Climate Change in Australia

Climate information, projections, tools and data

Projecting the future climate

Global climate models, which are based on the laws of physics, allow scientists to answer questions about our climate.

Scenarios of future greenhouse gas and aerosol emissions are used to drive the climate models. These scenarios are derived to encompass the uncertainty around future anthropogenic emissions including consideration of unknowns in population and economic growth, technological developments and transfer, and political and social change.

The non-linear and chaotic nature of the climate system creates some natural limits to the predictability of climate, such as decreasing skill in weather predictions beyond a few days.

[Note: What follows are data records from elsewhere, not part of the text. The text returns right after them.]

Relaxed structures from a DFT study of an N vacancy near the interface of pseudomorphic Al0.25Ga0.75N on GaN(0001)

They can include metastable forms and reference structures, such as a clean host or a free molecule. Learned potentials proposed many of the starting structures, and made any amorphous part.

A periodic cell (Al40Ga280N319, charge +1), relaxed in HSE06:
639
Lattice="12.7344 11.0283 0 -12.7344 11.0283 0 0 0 25.7721" pbc="T T T"
N -0.002 1.84 0.711
N -4.779 4.595 0.711
N -1.591 4.594 0.711
N 1.588 4.594 0.711
N 4.776 4.596 0.725
N -6.368 7.353 0.667
N -3.184 7.355 0.711
N 0.002 7.351 0.668
N 3.184 7.353 0.725
N 6.365 7.352 0.677
N -11.142 10.11 0.711
N -7.962 10.11 0.711
N -4.775 10.11 0.711
N -1.594 10.108 0.711
N 1.595 10.106 0.712
N 4.772 10.109 0.71
N 7.958 10.106 0.712
N 11.138 10.108 0.711
N -9.551 12.87 0.669
N -6.369 12.872 0.713
N -3.184 12.866 0.666
N 0 12.868 0.711
N 3.182 12.867 0.666
N 6.366 12.869 0.711
N 9.549 12.865 0.667
N -4.778 15.622 0.71
N -1.59 15.622 0.711
N 1.589 15.623 0.711
N 4.776 15.623 0.711
N -3.187 18.382 0.712
N -0.002 18.381 0.667
N 3.182 18.384 0.711
Ga 4.78 6.436 1.244
Ga -3.187 3.671 1.333
Ga -0.007 3.673 1.345
Ga 3.172 3.666 1.329
Ga -4.782 6.436 1.333
Ga -1.591 6.435 1.332
Ga 1.577 6.429 1.329
Ga -9.552 9.19 1.346
Ga -6.368 9.184 1.333
Ga -3.185 9.191 1.346
Ga -0.003 9.186 1.332
Ga 3.184 9.201 1.342
Ga 6.365 9.196 1.328
Ga 9.551 9.191 1.345
Ga -11.141 11.949 1.332
Ga -7.965 11.948 1.332
Ga -4.77 11.949 1.332
Ga -1.596 11.949 1.333
Ga 11.135 11.949 1.333
Ga 1.596 11.952 1.332
Ga 4.769 11.956 1.331
Ga 7.962 11.952 1.332
Ga -6.358 14.7 1.342
Ga -3.179 14.696 1.331
Ga 0.001 14.704 1.346
Ga 3.183 14.701 1.333
Ga 6.366 14.707 1.346
Ga -4.771 17.458 1.328
Ga -1.586 17.464 1.332
Ga 1.586 17.465 1.333
Ga 4.779 17.465 1.333
Ga -0.001 20.213 1.333
N -3.185 3.672 3.291
N 0.001 3.678 3.298
N 3.19 3.695 3.289
N -4.776 6.435 3.291
N -1.583 6.434 3.291
N 1.61 6.431 3.289
N -9.552 9.193 3.299
N -6.368 9.191 3.291
N -3.184 9.192 3.299
N 0.003 9.185 3.29
N 3.196 9.173 3.297
N 6.351 9.169 3.288
N 9.545 9.187 3.298
N -1.594 11.948 3.291
N 1.597 11.941 3.29
N 4.772 11.944 3.29
N 7.955 11.94 3.29
N 11.138 11.948 3.291
N -11.139 11.956 3.291
N -7.962 11.954 3.291
N -4.778 11.956 3.291
N -6.376 14.725 3.297
N -3.188 14.704 3.29
N -0.001 14.702 3.299
N 3.182 14.701 3.291
N 6.366 14.703 3.299
N -4.802 17.459 3.288
N -1.6 17.462 3.29
N 1.586 17.463 3.291
N 4.776 17.463 3.291
N -0.002 20.218 3.291
Ga -0.004 1.837 3.929
Ga -4.776 4.596 3.929
Ga -1.596 4.594 3.929
Ga 1.585 4.592 3.935
Ga 4.773 4.583 3.94
Ga -6.368 7.353 3.932
Ga -3.184 7.352 3.928
Ga -0.003 7.356 3.935
Ga 3.171 7.358 3.94
Ga 6.371 7.355 3.939
Ga -11.144 10.111 3.928
Ga -7.959 10.109 3.929
Ga -4.778 10.111 3.928
Ga -1.593 10.11 3.929
Ga 1.586 10.109 3.931
Ga 4.775 10.117 3.934
Ga 7.96 10.108 3.931
Ga 11.142 10.11 3.929
Ga -9.55 12.864 3.935
Ga -6.371 12.863 3.931
Ga -3.183 12.866 3.933
Ga 0 12.864 3.929
Ga 3.183 12.868 3.933
Ga 6.365 12.867 3.929
Ga 9.547 12.864 3.932
Ga -4.769 15.62 3.934
Ga -1.592 15.622 3.929
Ga 1.592 15.624 3.929
Ga 4.773 15.625 3.929
Ga -3.185 18.383 3.931
Ga -0.002 18.381 3.932
Ga 3.182 18.38 3.928
N -0.002 1.838 5.884
N -4.776 4.596 5.884
N -1.593 4.595 5.884
N 1.59 4.595 5.884
N 4.774 4.607 5.875
N 3.192 7.346 5.875
N 6.355 7.346 5.875
N -6.368 7.353 5.886
N -3.183 7.352 5.884
N 0.004 7.351 5.885
N -11.145 10.112 5.884
N -7.96 10.113 5.884
N -4.777 10.112 5.884
N -1.59 10.108 5.884
N 1.594 10.105 5.883
N 4.774 10.11 5.884
N 7.953 10.105 5.883
N 11.139 10.108 5.884
N -9.551 12.871 5.885
N -6.37 12.871 5.883
N -3.184 12.867 5.886
N 0 12.864 5.884
N 3.183 12.866 5.886
N 6.365 12.865 5.884
N 9.548 12.864 5.886
N -4.776 15.623 5.884
N -1.594 15.623 5.884
N 1.591 15.624 5.884
N 4.774 15.624 5.884
N -3.19 18.379 5.882
N -0.004 18.381 5.885
N 3.182 18.381 5.884
Ga -3.187 3.676 6.523
Ga -0.006 3.674 6.525
Ga 3.175 3.675 6.526
Ga -4.777 6.434 6.522
Ga -1.595 6.432 6.523
Ga 1.586 6.428 6.527
Ga 4.773 6.433 6.54
Ga -9.552 9.191 6.522
Ga -6.369 9.191 6.523
Ga -3.185 9.191 6.522
Ga -0.002 9.191 6.525
Ga 3.184 9.197 6.526
Ga 6.363 9.196 6.525
Ga 9.55 9.19 6.524
Ga -11.146 11.947 6.523
Ga -7.96 11.946 6.525
Ga -4.776 11.947 6.523
Ga -1.591 11.946 6.523
Ga 1.591 11.948 6.524
Ga 7.956 11.948 6.523
Ga 11.14 11.946 6.523
Ga 4.774 11.952 6.525
Ga -6.362 14.703 6.526
Ga -3.18 14.702 6.525
Ga 0.001 14.704 6.523
Ga 3.182 14.707 6.523
Ga 6.366 14.706 6.523
Ga -4.772 17.456 6.525
Ga -1.592 17.46 6.523
Ga 1.591 17.462 6.522
Ga 4.774 17.462 6.522
Ga -0.002 20.219 6.523
N -3.185 3.676 8.477
N 0 3.677 8.48
N 3.184 3.679 8.475
N -4.776 6.433 8.476
N -1.592 6.433 8.476
N 1.594 6.434 8.475
N 4.774 6.433 8.481
N -9.552 9.191 8.479
N -6.369 9.191 8.476
N -3.185 9.191 8.479
N 0 9.19 8.477
N 3.183 9.187 8.477
N 6.365 9.187 8.474
N 9.548 9.19 8.479
N -11.143 11.949 8.476
N -7.96 11.949 8.477
N -4.778 11.949 8.476
N -1.593 11.947 8.477
N 1.591 11.946 8.476
N 4.774 11.945 8.477
N 7.957 11.945 8.476
N 11.141 11.947 8.477
N -6.371 14.707 8.477
N -3.186 14.706 8.477
N -0.002 14.704 8.479
N 3.182 14.704 8.477
N 6.366 14.704 8.479
N -4.78 17.462 8.474
N -1.595 17.462 8.476
N 1.59 17.462 8.476
N 4.774 17.462 8.476
N -0.002 20.219 8.476
Ga -0.002 1.836 9.117
Ga -4.776 4.596 9.116
Ga -1.595 4.596 9.117
Ga 1.591 4.596 9.119
Ga 4.773 4.594 9.123
Ga -6.369 7.352 9.113
Ga -3.185 7.351 9.116
Ga -0.002 7.353 9.115
Ga 3.181 7.352 9.123
Ga 6.367 7.353 9.121
Ga -11.145 10.11 9.116
Ga -7.959 10.109 9.116
Ga -4.778 10.11 9.116
Ga -1.593 10.11 9.117
Ga 1.588 10.11 9.118
Ga 4.775 10.111 9.118
Ga 7.957 10.11 9.117
Ga 11.143 10.11 9.117
Ga -9.552 12.866 9.115
Ga -6.369 12.864 9.118
Ga -3.185 12.866 9.115
Ga -0.001 12.865 9.117
Ga 3.182 12.867 9.115
Ga 6.366 12.866 9.117
Ga 9.549 12.866 9.114
Ga -4.775 15.624 9.118
Ga -1.593 15.624 9.117
Ga 1.592 15.624 9.116
Ga 4.773 15.625 9.116
Ga -3.184 18.38 9.117
Ga -0.001 18.381 9.113
Ga 3.182 18.379 9.116
N -0.001 1.836 11.072
N -4.774 4.597 11.072
N -1.595 4.597 11.072
N 1.593 4.597 11.072
N 4.772 4.597 11.074
N -3.184 7.35 11.071
N 3.183 7.349 11.074
N -6.368 7.353 11.066
N 0 7.352 11.066
N 6.365 7.352 11.069
N -11.147 10.111 11.072
N -7.958 10.112 11.072
N -4.779 10.111 11.072
N -1.59 10.111 11.072
N 1.589 10.11 11.072
N 4.776 10.11 11.072
N 7.954 10.11 11.071
N 11.143 10.111 11.072
N -9.552 12.868 11.066
N -6.369 12.865 11.072
N -3.185 12.867 11.067
N -0.001 12.863 11.072
N 3.182 12.866 11.067
N 6.366 12.863 11.072
N 9.549 12.866 11.066
N -4.775 15.625 11.072
N -1.596 15.625 11.072
N 1.593 15.625 11.072
N 4.772 15.625 11.072
N -3.186 18.377 11.071
N -0.002 18.381 11.066
N 3.182 18.378 11.071
Ga -3.185 3.674 11.712
Ga -0.002 3.676 11.701
Ga 3.182 3.673 11.715
Ga -4.779 6.435 11.711
Ga -1.592 6.434 11.712
Ga 1.588 6.434 11.715
Ga 4.776 6.434 11.716
Ga -9.552 9.19 11.7
Ga -6.368 9.188 11.711
Ga -3.185 9.19 11.7
Ga -0.001 9.188 11.713
Ga 3.182 9.191 11.703
Ga 6.366 9.189 11.715
Ga 9.549 9.19 11.701
Ga -11.142 11.948 11.712
Ga -7.962 11.948 11.713
Ga -4.774 11.948 11.712
Ga -1.595 11.948 11.712
Ga 1.593 11.949 11.712
Ga 4.772 11.949 11.713
Ga 7.959 11.949 11.712
Ga 11.139 11.948 11.712
Ga -6.368 14.704 11.703
Ga -3.184 14.702 11.713
Ga -0.001 14.704 11.7
Ga 3.182 14.703 11.711
Ga 6.366 14.705 11.7
Ga -4.778 17.462 11.715
Ga -1.591 17.463 11.712
Ga 1.589 17.463 11.711
Ga 4.776 17.463 11.711
Ga -0.001 20.216 11.712
N -0.001 3.677 13.648
N -9.552 9.191 13.647
N -3.185 9.191 13.648
N 3.182 9.19 13.649
N 9.549 9.19 13.648
N -6.369 14.705 13.649
N -0.002 14.704 13.648
N 6.366 14.704 13.647
N -3.185 3.641 13.671
N 3.182 3.642 13.673
N -4.807 6.451 13.671
N -1.562 6.451 13.672
N 1.561 6.451 13.673
N 4.804 6.451 13.674
N -6.368 9.156 13.671
N -0.001 9.155 13.672
N 6.366 9.155 13.673
N -11.113 11.965 13.672
N -7.99 11.966 13.672
N -4.747 11.965 13.672
N -1.623 11.965 13.672
N 1.621 11.964 13.672
N 4.744 11.964 13.672
N 7.988 11.964 13.672
N 11.111 11.965 13.672
N -3.185 14.67 13.672
N 3.182 14.669 13.671
N -4.807 17.479 13.673
N -1.563 17.479 13.672
N 1.56 17.479 13.671
N 4.804 17.479 13.671
N -0.001 20.184 13.671
Ga -0.001 1.84 14.29
Ga -4.778 4.594 14.289
Ga -1.592 4.594 14.289
Ga 1.589 4.594 14.291
Ga 4.776 4.594 14.292
Al -6.368 7.352 14.274
Ga -3.185 7.354 14.289
Al -0.002 7.352 14.276
Ga 3.182 7.354 14.292
Al 6.366 7.352 14.278
Ga -11.142 10.108 14.289
Ga -7.962 10.108 14.289
Ga -4.775 10.108 14.289
Ga -1.595 10.108 14.289
Ga 1.592 10.109 14.29
Ga 4.773 10.109 14.291
Ga 7.96 10.109 14.29
Ga 11.14 10.108 14.289
Al -9.552 12.866 14.276
Ga -6.368 12.868 14.29
Al -3.185 12.866 14.275
Ga -0.001 12.868 14.289
Al 3.182 12.867 14.275
Ga 6.366 12.869 14.289
Al 9.55 12.866 14.275
Ga -4.778 15.622 14.291
Ga -1.591 15.623 14.289
Ga 1.589 15.623 14.289
Ga 4.776 15.623 14.288
Ga -3.184 18.383 14.29
Al -0.001 18.381 14.275
Ga 3.182 18.382 14.288
N -0.001 1.873 16.246
N -4.807 4.578 16.245
N -1.562 4.578 16.246
N 1.561 4.578 16.248
N 4.805 4.578 16.248
N -6.368 7.353 16.17
N -3.184 7.388 16.246
N -0.001 7.352 16.171
N 3.183 7.387 16.248
N 6.366 7.352 16.173
N -11.114 10.092 16.246
N -7.991 10.092 16.246
N -4.746 10.092 16.246
N -1.623 10.092 16.246
N 1.621 10.091 16.247
N 4.744 10.092 16.247
N 7.988 10.091 16.247
N 11.111 10.092 16.246
N -9.552 12.867 16.171
N -6.368 12.902 16.247
N -3.185 12.867 16.171
N -0.001 12.901 16.246
N 3.183 12.866 16.17
N 6.366 12.901 16.246
N 9.55 12.866 16.17
N -4.807 15.606 16.248
N -1.563 15.606 16.246
N 1.56 15.606 16.245
N 4.805 15.606 16.245
N -3.185 18.416 16.247
N -0.001 18.381 16.17
N 3.182 18.416 16.245
Ga -3.185 3.668 16.848
Al -0.002 3.676 16.846
Ga -4.784 6.438 16.848
Ga -1.586 6.437 16.849
Al -9.552 9.19 16.845
Ga -6.368 9.182 16.848
Al -3.185 9.19 16.845
Ga -0.001 9.182 16.849
Al 3.182 9.191 16.846
Al 9.55 9.191 16.845
Ga -11.137 11.951 16.849
Ga -7.967 11.951 16.849
Ga -4.769 11.951 16.849
Ga -1.6 11.952 16.849
Ga 1.598 11.952 16.849
Ga 4.767 11.952 16.849
Ga 7.965 11.952 16.849
Ga 11.134 11.952 16.849
Al -6.368 14.704 16.846
Ga -3.184 14.696 16.849
Al -0.001 14.705 16.845
Ga 3.183 14.696 16.848
Al 6.366 14.705 16.844
Ga -1.585 17.466 16.849
Ga 1.584 17.466 16.848
Ga 4.781 17.466 16.848
Ga -0.001 20.21 16.849
Ga 3.182 3.668 16.85
Ga 1.583 6.437 16.85
Ga 4.782 6.438 16.851
Ga 6.366 9.182 16.85
Ga -4.783 17.466 16.85
N -0.001 3.677 18.739
N -9.552 9.191 18.738
N -3.185 9.191 18.738
N 3.183 9.19 18.741
N 9.55 9.19 18.739
N -6.369 14.705 18.741
N -0.001 14.705 18.738
N 6.366 14.705 18.737
N -3.185 3.639 18.807
N 3.183 3.639 18.81
N -4.809 6.452 18.806
N -1.56 6.452 18.807
N 1.558 6.452 18.81
N 4.807 6.452 18.811
N -6.368 9.153 18.807
N -0.001 9.153 18.808
N 6.366 9.153 18.809
N -11.111 11.966 18.807
N -7.993 11.966 18.808
N -4.744 11.966 18.807
N -1.625 11.966 18.807
N 1.623 11.966 18.807
N 4.742 11.966 18.808
N 7.99 11.966 18.807
N 11.109 11.966 18.807
N -3.185 14.667 18.808
N 3.182 14.667 18.806
N -4.809 17.48 18.809
N -1.56 17.481 18.807
N 1.558 17.481 18.806
N 4.807 17.481 18.806
N -0.001 20.181 18.807
Ga -0.001 1.846 19.409
Ga -4.783 4.592 19.409
Ga -1.587 4.592 19.409
Ga 1.583 4.591 19.41
Ga 4.781 4.591 19.41
Al -6.368 7.352 19.408
Ga -3.185 7.36 19.409
Al -0.002 7.353 19.409
Ga 3.182 7.361 19.41
Al 6.367 7.353 19.41
Ga -11.137 10.105 19.409
Ga -7.967 10.105 19.409
Ga -4.77 10.105 19.409
Ga -1.6 10.106 19.409
Ga 1.597 10.106 19.41
Ga 4.768 10.106 19.41
Ga 7.965 10.106 19.409
Ga 11.135 10.106 19.409
Al -9.552 12.866 19.409
Ga -6.368 12.873 19.41
Al -3.185 12.866 19.409
Ga -0.001 12.875 19.409
Al 3.182 12.867 19.408
Ga 6.366 12.875 19.409
Al 9.55 12.867 19.408
Ga -4.783 15.619 19.41
Ga -1.586 15.62 19.409
Ga 1.584 15.62 19.409
Ga 4.781 15.62 19.409
Ga -3.184 18.389 19.409
Al -0.001 18.381 19.408
Ga 3.183 18.388 19.409
N -6.368 7.353 21.299
N -0.001 7.352 21.301
N 6.366 7.352 21.304
N -9.552 12.867 21.301
N -3.184 12.866 21.3
N 3.182 12.867 21.299
N 9.55 12.867 21.299
N -0.001 18.381 21.299
N -0.001 1.876 21.369
N -4.809 4.577 21.369
N -1.561 4.577 21.369
N 1.558 4.577 21.372
N 4.807 4.577 21.375
N -3.185 7.39 21.369
N 3.183 7.39 21.375
N -11.111 10.091 21.369
N -7.992 10.091 21.369
N -4.744 10.091 21.369
N -1.625 10.091 21.369
N 1.623 10.091 21.371
N 4.742 10.091 21.372
N 7.99 10.091 21.37
N 11.109 10.091 21.369
N -6.368 12.904 21.371
N -0.001 12.904 21.369
N 6.366 12.904 21.369
N -4.809 15.605 21.372
N -1.56 15.605 21.369
N 1.558 15.605 21.369
N 4.807 15.605 21.368
N -3.185 18.418 21.37
N 3.183 18.418 21.369
Ga -3.186 3.668 21.97
Al -0.003 3.675 21.971
Ga 3.181 3.666 21.968
Ga -4.785 6.438 21.97
Ga -1.587 6.437 21.97
Ga 1.581 6.437 21.968
Ga 4.782 6.438 21.968
Al -9.552 9.19 21.971
Ga -6.368 9.181 21.97
Al -3.185 9.19 21.971
Ga -0.002 9.182 21.97
Al 3.182 9.192 21.971
Ga 6.367 9.184 21.968
Al 9.551 9.191 21.971
Ga -11.137 11.951 21.97
Ga -7.967 11.95 21.97
Ga -4.768 11.951 21.969
Ga -1.6 11.952 21.97
Ga 1.598 11.953 21.969
Ga 4.767 11.954 21.969
Ga 7.965 11.953 21.969
Ga 11.134 11.952 21.969
Al -6.367 14.703 21.971
Ga -3.183 14.695 21.969
Al 0 14.705 21.971
Ga 3.183 14.697 21.97
Al 6.366 14.706 21.971
Ga -4.781 17.465 21.968
Ga -1.584 17.466 21.969
Ga 1.584 17.466 21.97
Ga 4.782 17.466 21.97
Ga -0.001 20.21 21.97
N -3.185 3.637 23.928
N 3.183 3.637 23.933
N -0.002 3.676 23.867
N -4.811 6.454 23.929
N -1.558 6.453 23.929
N 1.557 6.453 23.933
N 4.809 6.453 23.939
N -9.552 9.191 23.866
N -6.368 9.151 23.929
N -3.185 9.191 23.866
N -0.001 9.151 23.93
N 3.183 9.19 23.87
N 6.366 9.151 23.932
N 9.55 9.19 23.867
N -11.109 11.968 23.929
N -7.994 11.968 23.93
N -4.742 11.968 23.929
N -1.627 11.967 23.929
N 1.626 11.967 23.929
N 4.74 11.968 23.929
N 7.992 11.967 23.929
N 11.107 11.967 23.929
N -6.368 14.705 23.87
N -3.184 14.665 23.929
N 0 14.704 23.866
N 3.183 14.665 23.928
N 6.366 14.705 23.866
N -4.81 17.481 23.932
N -1.558 17.481 23.929
N 1.556 17.482 23.928
N 4.809 17.482 23.928
N -0.001 20.179 23.929
Ga -0.002 1.842 24.527
Ga -4.781 4.594 24.528
Ga -1.591 4.593 24.527
Ga 1.582 4.591 24.525
Ga 4.779 4.587 24.514
Al -6.369 7.352 24.538
Ga -3.186 7.357 24.528
Al -0.004 7.353 24.537
Ga 3.178 7.36 24.514
Al 6.371 7.355 24.525
Ga -11.139 10.106 24.528
Ga -7.964 10.105 24.528
Ga -4.772 10.106 24.528
Ga -1.598 10.107 24.528
Ga 1.592 10.11 24.527
Ga 4.771 10.112 24.524
Ga 7.965 10.11 24.526
Ga 11.139 10.107 24.528
Al -9.552 12.863 24.537
Ga -6.367 12.867 24.527
Al -3.184 12.865 24.537
Ga -0.001 12.872 24.528
Al 3.182 12.869 24.537
Ga 6.366 12.874 24.527
Al 9.55 12.867 24.538
Ga -4.776 15.619 24.524
Ga -1.586 15.621 24.527
Ga 1.587 15.622 24.528
Ga 4.779 15.622 24.528
Ga -3.181 18.387 24.526
Al 0 18.381 24.538
Ga 3.183 18.385 24.529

Future climate cannot simply be extrapolated from past climate, and further may depend sensitively on the evolution of future greenhouse gas concentration. Multi-decadal projections are also affected by the chaotic climate system or natural climate variability.

There is a substantial international climate science and modelling community . Around the world, many groups have created global climate models and all of them vary to a lesser or greater degree from each other. This is mainly due to the justifiably different ways some physical processes are mathematically represented in these models.

Global modelling groups perform simulations using the same emissions scenarios and make their results available for further analysis and evaluation. Model evaluation determines how well climate models represent historical climate and forms an integral part of the confidence building exercise for climate change projections.

Confidence in a climate projection is a measure of how plausible the projected range of change is for a given emission scenario. Confidence comes from multiple lines of evidence including physical theory, past climate changes and climate model simulations.